Extracted text:
____________________
Tuesday, April 3, 2018

PCSO TO ENHANCE STRATEGIES TO INCREASE SALES



LEGAZPI CITY (April 3) - Philippine Charity Sweepstakes Office (PCSO) General Manager Alexander Balutan said on Monday the agency through its Gaming Sector will not be introducing a new game this year, but it will revitalize and enhance instead its existing games to increase sales revenues.

“We have to innovate in our strategies to enhance our existing lottery games such as Lotto in connection with Tax Reformation for Acceleration and Inclusion (TRAIN) law. So we don’t see the need to introduce a new lottery game at this time although this is part of our strategy to increase our revenues,” Balutan said.

Due to the implementation of Republic Act 10963, otherwise known as the TRAIN law, effective April 1, 2018, a final tax of 20 percent shall be imposed on Small Town Lottery (STL) prize winnings exceeding P10,000.
____________________
Exercise prompt: According to the article on PCSO's plans to increase sales, what rate of final tax applies to Small Town Lottery prize winnings exceeding P10,000?

Excerpted data:
____________________
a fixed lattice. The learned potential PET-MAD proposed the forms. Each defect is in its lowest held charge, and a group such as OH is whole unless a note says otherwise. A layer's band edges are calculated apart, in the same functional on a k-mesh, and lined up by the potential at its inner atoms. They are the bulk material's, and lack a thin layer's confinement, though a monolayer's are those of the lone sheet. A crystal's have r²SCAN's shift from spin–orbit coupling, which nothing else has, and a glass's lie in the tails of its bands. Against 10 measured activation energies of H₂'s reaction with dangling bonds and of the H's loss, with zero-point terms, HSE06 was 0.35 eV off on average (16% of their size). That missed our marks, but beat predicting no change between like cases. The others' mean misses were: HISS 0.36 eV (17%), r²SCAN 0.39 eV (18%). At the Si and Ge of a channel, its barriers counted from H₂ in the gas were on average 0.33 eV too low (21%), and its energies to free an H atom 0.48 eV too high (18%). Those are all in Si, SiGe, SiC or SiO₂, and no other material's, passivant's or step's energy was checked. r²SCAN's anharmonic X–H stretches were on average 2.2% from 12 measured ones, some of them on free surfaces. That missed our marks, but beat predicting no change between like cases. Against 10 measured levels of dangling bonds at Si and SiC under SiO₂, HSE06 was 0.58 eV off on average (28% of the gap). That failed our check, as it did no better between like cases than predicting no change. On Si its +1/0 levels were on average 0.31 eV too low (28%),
____________________
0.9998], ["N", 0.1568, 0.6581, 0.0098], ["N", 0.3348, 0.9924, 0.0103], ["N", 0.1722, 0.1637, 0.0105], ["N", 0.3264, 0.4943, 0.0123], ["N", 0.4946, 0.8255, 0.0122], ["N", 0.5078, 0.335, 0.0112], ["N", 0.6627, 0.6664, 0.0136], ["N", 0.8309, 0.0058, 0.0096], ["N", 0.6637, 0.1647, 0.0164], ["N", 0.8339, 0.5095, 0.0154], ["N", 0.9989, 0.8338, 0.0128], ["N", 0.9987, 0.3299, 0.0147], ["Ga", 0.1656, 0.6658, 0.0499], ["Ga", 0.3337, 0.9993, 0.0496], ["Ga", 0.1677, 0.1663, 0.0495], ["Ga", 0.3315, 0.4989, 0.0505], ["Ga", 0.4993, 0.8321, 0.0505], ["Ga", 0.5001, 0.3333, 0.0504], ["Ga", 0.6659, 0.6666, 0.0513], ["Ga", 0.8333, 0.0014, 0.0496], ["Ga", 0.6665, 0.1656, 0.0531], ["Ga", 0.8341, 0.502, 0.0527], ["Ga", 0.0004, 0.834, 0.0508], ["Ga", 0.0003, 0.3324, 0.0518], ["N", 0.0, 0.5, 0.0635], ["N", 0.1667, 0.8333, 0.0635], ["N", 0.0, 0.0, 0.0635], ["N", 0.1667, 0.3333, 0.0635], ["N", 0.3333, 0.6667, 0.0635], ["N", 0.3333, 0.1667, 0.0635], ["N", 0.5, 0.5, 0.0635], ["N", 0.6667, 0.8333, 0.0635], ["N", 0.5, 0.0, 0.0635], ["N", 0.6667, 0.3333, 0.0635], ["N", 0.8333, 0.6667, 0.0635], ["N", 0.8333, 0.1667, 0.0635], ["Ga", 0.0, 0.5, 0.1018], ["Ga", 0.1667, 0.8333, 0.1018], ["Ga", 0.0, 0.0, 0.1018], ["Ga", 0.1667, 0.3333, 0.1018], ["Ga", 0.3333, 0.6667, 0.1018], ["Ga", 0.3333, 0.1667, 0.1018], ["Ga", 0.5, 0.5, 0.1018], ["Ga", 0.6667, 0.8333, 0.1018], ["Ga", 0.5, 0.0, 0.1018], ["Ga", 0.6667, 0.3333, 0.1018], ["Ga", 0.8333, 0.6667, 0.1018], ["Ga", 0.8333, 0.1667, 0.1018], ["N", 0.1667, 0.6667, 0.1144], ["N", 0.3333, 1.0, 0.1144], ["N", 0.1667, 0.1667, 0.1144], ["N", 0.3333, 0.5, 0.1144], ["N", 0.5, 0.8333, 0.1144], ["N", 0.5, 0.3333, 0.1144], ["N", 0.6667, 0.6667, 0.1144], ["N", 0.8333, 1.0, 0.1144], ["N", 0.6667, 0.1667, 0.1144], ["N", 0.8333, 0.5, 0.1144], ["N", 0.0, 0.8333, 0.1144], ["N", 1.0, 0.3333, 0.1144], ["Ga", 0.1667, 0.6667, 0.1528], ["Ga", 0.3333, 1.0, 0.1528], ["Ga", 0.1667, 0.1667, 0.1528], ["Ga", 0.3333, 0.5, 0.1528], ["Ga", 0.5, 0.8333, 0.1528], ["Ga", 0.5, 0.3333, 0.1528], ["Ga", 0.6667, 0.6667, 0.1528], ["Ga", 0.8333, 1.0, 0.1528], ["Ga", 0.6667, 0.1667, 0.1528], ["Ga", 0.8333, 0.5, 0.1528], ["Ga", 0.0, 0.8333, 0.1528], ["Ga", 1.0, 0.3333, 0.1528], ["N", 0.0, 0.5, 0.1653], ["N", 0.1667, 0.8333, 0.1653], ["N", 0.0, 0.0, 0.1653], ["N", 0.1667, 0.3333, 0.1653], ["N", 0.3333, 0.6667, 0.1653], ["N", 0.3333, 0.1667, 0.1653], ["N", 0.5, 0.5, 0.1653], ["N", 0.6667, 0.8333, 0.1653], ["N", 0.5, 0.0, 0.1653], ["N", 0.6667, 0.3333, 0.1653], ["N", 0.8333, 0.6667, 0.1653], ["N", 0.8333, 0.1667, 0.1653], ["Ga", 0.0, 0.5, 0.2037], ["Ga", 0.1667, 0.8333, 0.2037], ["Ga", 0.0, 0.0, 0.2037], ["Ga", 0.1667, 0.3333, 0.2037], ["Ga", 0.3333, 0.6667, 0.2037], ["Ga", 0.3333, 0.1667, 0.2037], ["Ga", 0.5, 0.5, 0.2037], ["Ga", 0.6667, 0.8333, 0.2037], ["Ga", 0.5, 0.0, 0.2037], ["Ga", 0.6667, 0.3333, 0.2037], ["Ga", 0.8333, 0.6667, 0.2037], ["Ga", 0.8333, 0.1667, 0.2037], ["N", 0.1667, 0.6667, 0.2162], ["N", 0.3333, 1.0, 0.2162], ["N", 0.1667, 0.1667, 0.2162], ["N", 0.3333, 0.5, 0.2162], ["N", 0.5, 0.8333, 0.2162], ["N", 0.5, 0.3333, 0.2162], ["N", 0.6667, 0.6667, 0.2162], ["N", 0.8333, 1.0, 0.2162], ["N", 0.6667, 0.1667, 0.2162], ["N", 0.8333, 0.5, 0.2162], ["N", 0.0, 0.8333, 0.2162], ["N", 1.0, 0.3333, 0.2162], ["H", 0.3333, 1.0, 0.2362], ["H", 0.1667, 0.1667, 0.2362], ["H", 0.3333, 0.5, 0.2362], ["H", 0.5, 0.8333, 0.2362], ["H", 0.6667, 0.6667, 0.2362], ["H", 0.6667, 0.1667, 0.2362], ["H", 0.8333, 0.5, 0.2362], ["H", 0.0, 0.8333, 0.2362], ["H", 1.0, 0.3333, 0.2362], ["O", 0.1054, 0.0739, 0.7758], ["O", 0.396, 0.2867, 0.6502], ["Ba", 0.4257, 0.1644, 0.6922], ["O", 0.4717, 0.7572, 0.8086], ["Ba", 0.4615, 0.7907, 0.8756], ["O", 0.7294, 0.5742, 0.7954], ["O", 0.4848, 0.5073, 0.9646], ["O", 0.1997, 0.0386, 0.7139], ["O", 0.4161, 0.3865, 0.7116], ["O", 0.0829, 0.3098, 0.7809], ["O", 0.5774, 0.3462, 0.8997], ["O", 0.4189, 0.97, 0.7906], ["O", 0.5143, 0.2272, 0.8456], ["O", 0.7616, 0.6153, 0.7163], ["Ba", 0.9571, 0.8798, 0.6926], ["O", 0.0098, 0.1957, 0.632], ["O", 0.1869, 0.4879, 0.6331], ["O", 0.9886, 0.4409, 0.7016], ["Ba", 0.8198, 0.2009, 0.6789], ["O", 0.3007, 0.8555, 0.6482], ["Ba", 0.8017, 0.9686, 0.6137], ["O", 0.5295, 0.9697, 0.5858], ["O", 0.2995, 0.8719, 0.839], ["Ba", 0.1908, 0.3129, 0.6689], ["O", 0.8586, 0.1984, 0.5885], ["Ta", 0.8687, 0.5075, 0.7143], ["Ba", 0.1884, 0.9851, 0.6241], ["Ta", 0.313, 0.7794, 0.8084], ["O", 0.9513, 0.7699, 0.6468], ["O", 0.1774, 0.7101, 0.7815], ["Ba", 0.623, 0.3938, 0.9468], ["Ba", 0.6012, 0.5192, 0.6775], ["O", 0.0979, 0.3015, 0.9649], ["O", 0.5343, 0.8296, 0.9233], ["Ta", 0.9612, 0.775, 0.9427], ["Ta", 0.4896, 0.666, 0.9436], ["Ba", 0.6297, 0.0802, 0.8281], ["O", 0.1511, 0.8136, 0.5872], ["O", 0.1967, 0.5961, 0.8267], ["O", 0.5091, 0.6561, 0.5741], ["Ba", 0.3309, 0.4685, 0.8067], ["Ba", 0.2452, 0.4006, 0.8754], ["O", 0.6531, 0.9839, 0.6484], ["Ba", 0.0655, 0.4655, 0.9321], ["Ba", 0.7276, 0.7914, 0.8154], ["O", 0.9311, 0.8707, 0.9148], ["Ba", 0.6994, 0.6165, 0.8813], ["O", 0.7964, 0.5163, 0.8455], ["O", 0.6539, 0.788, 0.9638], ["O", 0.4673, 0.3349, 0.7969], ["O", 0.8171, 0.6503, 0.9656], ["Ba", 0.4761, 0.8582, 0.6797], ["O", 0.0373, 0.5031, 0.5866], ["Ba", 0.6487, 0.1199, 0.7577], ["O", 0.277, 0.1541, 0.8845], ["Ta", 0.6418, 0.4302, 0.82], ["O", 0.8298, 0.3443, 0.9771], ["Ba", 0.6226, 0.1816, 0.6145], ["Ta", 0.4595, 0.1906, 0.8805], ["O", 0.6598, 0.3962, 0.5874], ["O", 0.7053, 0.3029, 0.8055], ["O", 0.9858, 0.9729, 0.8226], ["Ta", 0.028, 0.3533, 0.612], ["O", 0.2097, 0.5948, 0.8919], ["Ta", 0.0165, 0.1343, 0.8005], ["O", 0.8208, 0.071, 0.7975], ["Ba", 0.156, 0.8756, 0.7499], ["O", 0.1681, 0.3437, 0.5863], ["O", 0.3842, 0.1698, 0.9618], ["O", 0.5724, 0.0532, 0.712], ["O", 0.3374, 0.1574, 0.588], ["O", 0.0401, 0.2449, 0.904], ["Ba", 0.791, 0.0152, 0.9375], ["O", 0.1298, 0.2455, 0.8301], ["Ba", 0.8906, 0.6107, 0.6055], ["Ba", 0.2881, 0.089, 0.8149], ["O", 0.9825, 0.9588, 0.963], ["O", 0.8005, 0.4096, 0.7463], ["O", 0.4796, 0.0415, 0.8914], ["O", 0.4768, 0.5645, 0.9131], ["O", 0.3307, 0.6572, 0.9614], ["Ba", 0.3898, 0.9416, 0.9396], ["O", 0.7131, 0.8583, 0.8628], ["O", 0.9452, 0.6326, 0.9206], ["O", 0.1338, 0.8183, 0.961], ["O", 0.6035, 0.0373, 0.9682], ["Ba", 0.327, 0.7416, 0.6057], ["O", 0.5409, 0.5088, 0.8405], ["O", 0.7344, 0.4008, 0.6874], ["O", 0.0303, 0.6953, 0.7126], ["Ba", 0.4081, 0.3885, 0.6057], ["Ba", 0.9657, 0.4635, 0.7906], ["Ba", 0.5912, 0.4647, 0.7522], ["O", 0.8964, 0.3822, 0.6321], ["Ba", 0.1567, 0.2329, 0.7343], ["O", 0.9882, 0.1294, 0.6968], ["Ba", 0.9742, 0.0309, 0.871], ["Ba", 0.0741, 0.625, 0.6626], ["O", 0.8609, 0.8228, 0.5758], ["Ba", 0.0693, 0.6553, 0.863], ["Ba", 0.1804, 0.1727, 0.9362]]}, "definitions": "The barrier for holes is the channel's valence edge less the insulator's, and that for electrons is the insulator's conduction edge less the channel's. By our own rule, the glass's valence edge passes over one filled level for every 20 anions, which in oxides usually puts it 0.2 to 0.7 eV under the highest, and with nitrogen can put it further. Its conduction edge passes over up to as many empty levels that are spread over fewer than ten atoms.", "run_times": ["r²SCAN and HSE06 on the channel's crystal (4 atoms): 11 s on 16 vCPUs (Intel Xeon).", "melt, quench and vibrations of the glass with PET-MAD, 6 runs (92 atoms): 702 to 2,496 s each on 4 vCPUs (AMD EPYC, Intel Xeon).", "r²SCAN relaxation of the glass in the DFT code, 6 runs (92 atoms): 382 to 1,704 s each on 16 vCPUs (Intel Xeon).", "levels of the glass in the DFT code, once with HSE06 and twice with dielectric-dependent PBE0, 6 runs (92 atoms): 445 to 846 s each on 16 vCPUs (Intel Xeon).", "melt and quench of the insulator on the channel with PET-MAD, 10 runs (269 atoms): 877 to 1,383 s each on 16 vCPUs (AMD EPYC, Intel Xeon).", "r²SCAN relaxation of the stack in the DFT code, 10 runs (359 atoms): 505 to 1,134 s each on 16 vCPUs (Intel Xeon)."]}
____________________
Task solution: 20 percent